In the records below, find the line with "As 12.026 4.631 22.12" and the line with "As 4.01 6.946 2.434"; return exactly those lines and every line between them.

[Collected data]
########

Relaxed structures: ZrTi5

Hydrostatic pressure was applied to ZrTi5. The atoms and the lattice relaxed at each pressure.

ZrTi5 (P-6m2), at 5 GPa, relaxed in PBEsol (GPAW):
{"group": "P-6m2", "cell": {"a": 2.9, "c": 13.934}, "sites": [["Ti", "1c", "1/3", "2/3", 0], ["Ti", "2h", "1/3", "2/3", 0.32], ["Ti", "2i", "2/3", "1/3", 0.1613], ["Zr", "1f", "2/3", "1/3", 0.5]]}

ZrTi5 (P-6m2), at 10 GPa, relaxed in PBEsol (GPAW):
{"group": "P-6m2", "cell": {"a": 2.865, "c": 13.784}, "sites": [["Ti", "1c", "1/3", "2/3", 0], ["Ti", "2h", "1/3", "2/3", 0.3202], ["Ti", "2i", "2/3", "1/3", 0.1613], ["Zr", "1f", "2/3", "1/3", 0.5]]}

ZrTi5 (P-6m2), at 20 GPa, relaxed in PBEsol (GPAW):
{"group": "P-6m2", "cell": {"a": 2.803, "c": 13.539}, "sites": [["Ti", "1c", "1/3", "2/3", 0], ["Ti", "2h", "1/3", "2/3", 0.3205], ["Ti", "2i", "2/3", "1/3", 0.1612], ["Zr", "1f", "2/3", "1/3", 0.5]]}

As 10.02 -3.47 15.582
As 0 0.001 15.574
As 4.008 -0.005 15.589
As 8.017 0.002 15.578
As 12.026 0.003 15.581
As 1.997 3.478 15.59
As 6.019 3.478 15.59
As 10.025 3.476 15.577
As 4.009 6.946 15.576
As 8.019 6.948 15.575
As 2.002 10.421 15.576
As 6.013 10.419 15.575
Ga 12.024 -4.631 16.399
Ga 6.016 -1.161 16.399
Ga 10.021 -1.155 16.398
Ga 4.009 2.317 16.395
Ga 8.024 2.317 16.4
Ga 12.029 2.318 16.397
Ga 2.001 5.796 16.399
Ga 6.015 5.795 16.4
Ga 10.026 5.792 16.393
Ga 4.008 9.263 16.393
Ga 8.017 9.263 16.397
Ga 2 12.733 16.4
As 8.017 -4.629 18.849
As 12.026 -4.63 18.849
As 10.02 -1.154 18.849
As 4.007 2.317 18.848
As 12.028 2.318 18.849
As 2.001 5.793 18.85
As 10.024 5.792 18.846
As 4.007 9.263 18.846
As 6.013 -1.158 18.85
As 8.019 2.318 18.85
As 6.013 5.793 18.851
As 1.999 12.735 18.851
Ga 10.022 -5.787 19.663
Ga 8.017 -2.315 19.663
Ga 12.025 -2.312 19.656
Ga 2.001 1.159 19.66
Ga 6.014 1.159 19.66
Ga 10.024 1.16 19.664
Ga 4.007 4.634 19.659
Ga 8.02 4.635 19.659
Ga 12.026 4.632 19.664
Ga 2.002 8.108 19.663
Ga 6.012 8.108 19.664
Ga 4.007 11.577 19.659
As 10.022 -5.787 22.118
As 8.015 -2.314 22.118
As 12.02 -2.31 22.111
As 2 1.158 22.116
As 6.013 1.158 22.116
As 10.022 1.161 22.119
As 4.007 4.634 22.116
As 8.021 4.636 22.115
As 12.026 4.631 22.12
As 2.001 8.106 22.119
As 6.012 8.108 22.12
As 4.006 11.574 22.115
Ga 6.012 -3.47 22.934
Ga 10.02 -3.471 22.929
Ga 4.008 -0.003 22.92
Ga 8.019 0.001 22.932
Ga 12.027 0.004 22.928
Ga 1.993 3.479 22.911
Ga 6.017 3.477 22.919
Ga 10.021 3.475 22.935
Ga 4.008 6.949 22.929
Ga 8.018 6.95 22.932
Ga 12.027 6.947 22.929
Ga 2.001 10.421 22.933

A periodic cell with the fault and a point defect at one site (84 As, 1 Cu and 84 Ga atoms, charge +1), relaxed in r2SCAN:
169
Lattice="12.0318 -6.9465 0 0 13.8931 0 0 0 22.9622" pbc="T T T"
As 6.013 -3.472 2.423
As 10.021 -3.467 2.418
As 0 0 2.434
As 4.019 0 2.418
As 8.021 0 2.433
As 2.01 3.48 2.418
As 6.018 3.475 2.423
As 10.022 3.466 2.418
As 0 6.943 2.423
As 4.01 6.946 2.434
As 8.012 6.947 2.418
As 2.009 10.412 2.418
Ga 8.02 -4.631 3.223
Ga 2.019 -1.166 3.214
Ga 6.018 -1.161 3.245
Ga 10.028 -1.155 3.245
Ga 0 2.331 3.215
Ga 4.011 2.316 3.222
Ga 8.018 2.316 3.245
Ga 2.003 5.792 3.244
Ga 6.014 5.786 3.245
Ga 10.013 5.781 3.214
Ga 0 9.261 3.222
Ga 4.014 9.262 3.245
As 7.979 -4.608 5.684
As 2.076 -1.2 5.686
As 6.019 -1.153 5.707
As 10.021 -1.159 5.706
As 4.053 2.34 5.683
As 8.024 2.311 5.706
As 0.001 2.392 5.686
As 9.961 5.749 5.686
As 2.011 5.788 5.706
As 6.014 5.793 5.707
As -0.001 9.212 5.683
As 4.008 9.257 5.706
Cu 0.005 -0.004 5.96
Ga 8.021 -2.305 6.548
Ga 6.027 1.153 6.549
Ga 10.017 1.15 6.548
Ga 4.012 4.643 6.548
Ga 2.014 8.097 6.548
Ga 6.006 8.1 6.548
Ga 9.932 -5.734 6.569
Ga 4.08 -2.355 6.601
Ga 2.105 1.213 6.569
Ga 7.956 4.593 6.599
Ga 0.001 4.707 6.599
Ga 0.002 11.463 6.569
As 10.014 -5.782 9.022
As 4.017 -2.319 9.044
As 8.02 -2.315 9.013
As 2.016 1.165 9.022
As 6.015 1.159 9.013
As 10.025 1.158 9.013
As -0.001 4.641 9.043
As 4.01 4.632 9.013
As 8.012 4.627 9.043
As 12.03 4.618 9.022
As 2.004 8.105 9.013
As 6.014 8.105 9.013
Ga 8.008 -4.623 9.848
Ga 12.03 -4.63 9.834
Ga 2.004 -1.157 9.834
Ga 6.024 -1.151 9.846
Ga 10.015 -1.152 9.846
Ga 4.022 2.323 9.849
Ga 8.02 2.305 9.846
Ga 12.03 2.302 9.849
Ga 2.014 5.795 9.846
Ga 6.005 5.795 9.846
Ga 10.024 5.789 9.834
Ga 4.009 9.251 9.846
As 8.018 -4.628 12.291
As 2.004 -1.156 12.282
As 6.017 -1.155 12.291
As 10.023 -1.155 12.291
As -0.001 2.316 12.282
As 4.012 2.319 12.292
As 8.02 2.314 12.291
As 2.006 5.792 12.291
As 6.013 5.791 12.291
As 10.026 5.79 12.282
As -0.001 9.26 12.292
As 4.01 9.26 12.292
Ga 12.03 -6.945 13.107
Ga 6.012 -3.471 13.113
Ga 10.025 -3.472 13.109
Ga 4.01 0.001 13.109
Ga 8.02 0.001 13.119
Ga 12.03 -0.002 13.113
Ga 2.004 3.475 13.109
Ga 6.017 3.476 13.113
Ga 10.025 3.474 13.109
Ga 4.009 6.947 13.119
Ga 8.019 6.948 13.109
Ga 2.004 10.421 13.109
As 6.014 -3.472 15.576
As 10.026 -3.473 15.574
As -0.001 0.001 15.572
As 4.009 0.001 15.574
As 8.02 0.001 15.581
As 2.004 3.474 15.574
As 6.016 3.475 15.576
As 10.026 3.475 15.574
As -0.001 6.947 15.576
As 4.01 6.948 15.581
As 8.021 6.948 15.574
As 2.004 10.422 15.574
Ga 8.021 -4.63 16.392
Ga 2.004 -1.156 16.391
Ga 6.014 -1.156 16.393
Ga 10.027 -1.158 16.393
Ga 0 2.316 16.391
Ga 4.01 2.317 16.392
Ga 8.021 2.318 16.393
Ga 2.004 5.789 16.393
Ga 6.017 5.79 16.393
Ga 10.026 5.791 16.391
Ga -0.001 9.263 16.392
Ga 4.01 9.264 16.393
As 8.02 -4.63 18.846
As 2.004 -1.157 18.845
As 6.014 -1.157 18.846
As 10.026 -1.158 18.845
As -0.001 2.315 18.845
As 4.01 2.316 18.846
As 8.021 2.317 18.846
As 2.004 5.788 18.846
As 6.016 5.79 18.846
As 10.026 5.79 18.844
As -0.001 9.262 18.846
As 4.009 9.263 18.845
Ga 10.026 -5.788 19.658
Ga 4.009 -2.314 19.656
Ga 8.02 -2.314 19.657
Ga 2.004 1.158 19.658
Ga 6.017 1.159 19.657
Ga 10.026 1.157 19.657
Ga -0.001 4.631 19.656
Ga 4.011 4.633 19.657
Ga 8.021 4.632 19.656
Ga 2.005 8.104 19.657
Ga 6.014 8.105 19.657
Ga -0.001 11.579 19.658
As 10.025 -5.789 22.116
As 4.01 -2.315 22.113
As 8.018 -2.314 22.114
As 2.006 1.158 22.116
As 6.019 1.159 22.115
As 10.026 1.155 22.114
As -0.001 4.631 22.113
As 4.012 4.633 22.115
As 8.021 4.631 22.112
As 2.006 8.101 22.114
As 6.012 8.105 22.114
As 0 11.577 22.116
Ga 6.014 -3.472 22.926
Ga 10.024 -3.471 22.921
Ga 0 0 22.926
Ga 4.014 0 22.921
Ga 8.021 0 22.933
Ga 2.007 3.476 22.921
Ga 6.017 3.474 22.925
Ga 10.025 3.47 22.921
Ga 0 6.945 22.925
Ga 4.011 6.947 22.933
Ga 8.018 6.947 22.921
Ga 2.006 10.417 22.921

A periodic cell with the fault and a point defect at one site (84 As, 1 Cu and 84 Ga atoms, charge +1), relaxed in r2SCAN:
169
Lattice="12.0318 -6.9465 0 0 13.8931 0 0 0 22.9622" pbc="T T T"
As 6.015 -3.472 2.432
As 10.027 -3.473 2.436
As 0.001 0.001 2.433
As 4.011 0.001 2.433
As 8.021 0.001 2.433
As 2.006 3.474 2.433
As 6.016 3.473 2.436
As 10.028 3.474 2.433
As 0 6.946 2.432
As 4.011 6.946 2.433
As 8.023 6.947 2.433
As 2.006 10.421 2.436
Ga 8.02 -4.63 3.245
Ga 2.006 -1.156 3.248
Ga 6.017 -1.157 3.245
Ga 10.026 -1.156 3.245
Ga 0.002 2.316 3.248
Ga 4.01 2.316 3.247
Ga 8.023 2.316 3.245
Ga 2.006 5.79 3.245
Ga 6.018 5.79 3.245
Ga 10.027 5.789 3.245
Ga 0 9.261 3.245
Ga 4.012 9.261 3.245
As 2.005 -1.158 5.706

########

▸ **Response**
As 12.026 4.631 22.12
As 2.001 8.106 22.119
As 6.012 8.108 22.12
As 4.006 11.574 22.115
Ga 6.012 -3.47 22.934
Ga 10.02 -3.471 22.929
Ga 4.008 -0.003 22.92
Ga 8.019 0.001 22.932
Ga 12.027 0.004 22.928
Ga 1.993 3.479 22.911
Ga 6.017 3.477 22.919
Ga 10.021 3.475 22.935
Ga 4.008 6.949 22.929
Ga 8.018 6.95 22.932
Ga 12.027 6.947 22.929
Ga 2.001 10.421 22.933

A periodic cell with the fault and a point defect at one site (84 As, 1 Cu and 84 Ga atoms, charge +1), relaxed in r2SCAN:
169
Lattice="12.0318 -6.9465 0 0 13.8931 0 0 0 22.9622" pbc="T T T"
As 6.013 -3.472 2.423
As 10.021 -3.467 2.418
As 0 0 2.434
As 4.019 0 2.418
As 8.021 0 2.433
As 2.01 3.48 2.418
As 6.018 3.475 2.423
As 10.022 3.466 2.418
As 0 6.943 2.423
As 4.01 6.946 2.434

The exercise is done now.